Let's also look past this years crop of unemployed black thirty- and forty-somethings. This is not the first set of former All-Stars who have been unceremoniously and unwillingly ushered into retirement. The list also includes, in just the two previous offseasons, Barry Bonds, Tony Clark, Royce Clayton, Ray Durham, Cliff Floyd, Tom Gordon, Kenny Lofton, Dave Roberts, Reggie Sanders, Shannon Stewart, Frank Thomas, Rondell White, and Preston Wilson. I'm certainly not claiming that all of these players are/were still good enough to contribute, but that's a lot of players with a lot of history being told to hang up their spikes before they're ready. Many of them - Bonds, Durham, Lofton, Sanders, etc. - were coming off season in which they had proven they could still be quite productive.

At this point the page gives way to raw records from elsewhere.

Relaxed structures: Hf2Co2Pt2ZnAl

In Hf2Co2Pt2ZnAl, one Zn atom in 4 was replaced by Li or Cu. All runs used one cell of 32 atoms, in which the atoms and the lattice relaxed.

Hf2Co2Pt2ZnAl (P-4m2), spin-polarized, relaxed in PBEsol:
{"group": "P-4m2", "cell": {"a": 4.391, "c": 6.148}, "sites": [["Al", "1d", 0, 0, 0.5], ["Co", "2g", 0, 0.5, 0.2522], ["Hf", "1a", 0, 0, 0], ["Hf", "1c", 0.5, 0.5, 0.5], ["Pt", "2g", 0, 0.5, 0.7461], ["Zn", "1b", 0.5, 0.5, 0]]}

Li substituting for Zn in Hf2Co2Pt2ZnAl (P-4m2), 1 in 4, spin-polarized, relaxed in PBEsol:
{"group": "I-4m2", "cell": {"a": 8.762, "c": 12.327}, "sites": [["Al", "8h", 0.2498, 0.2502, 0.25], ["Co", "8i", 0, 0.2502, 0.3737], ["Co", "8i", 0, 0.2507, 0.8737], ["Hf", "2c", 0, 0.5, 0.25], ["Hf", "2d", 0, 0.5, 0.75], ["Hf", "4e", 0, 0, 0.2496], ["Hf", "8g", 0.2499, 0.2499, 0], ["Li", "2a", 0, 0, 0], ["Pt", "8i", 0, 0.2486, 0.126], ["Pt", "8i", 0, 0.2498, 0.6269], ["Zn", "2b", 0, 0, 0.5], ["Zn", "4f", 0, 0.5, 0.0001]]}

Hopefully, you can begin to see what Orlando might understandably construe as a pattern. I am certainly not ready to accuse MLB of "collusion" in the case of Jermaine Dye or Gary Sheffield, nor do I think that is what O-Dog is suggesting. However, the kneejerk urge to discredit his statements and the lack of imagination regarding how he and Hunter arrived at their conclusions reveals a racial taboo still ingrained deep within the sport. Our national past-time has since Jackie Robinson (and even before, to be honest) provided an insightful synecdoche into the most tortured and the most definitive aspect of our nation: or racial heteronomy. Their has been a growing inclination since the election of our first black president to believe we are entering a so-called "post-racial" America. All O-Dog is requesting is that you look closer.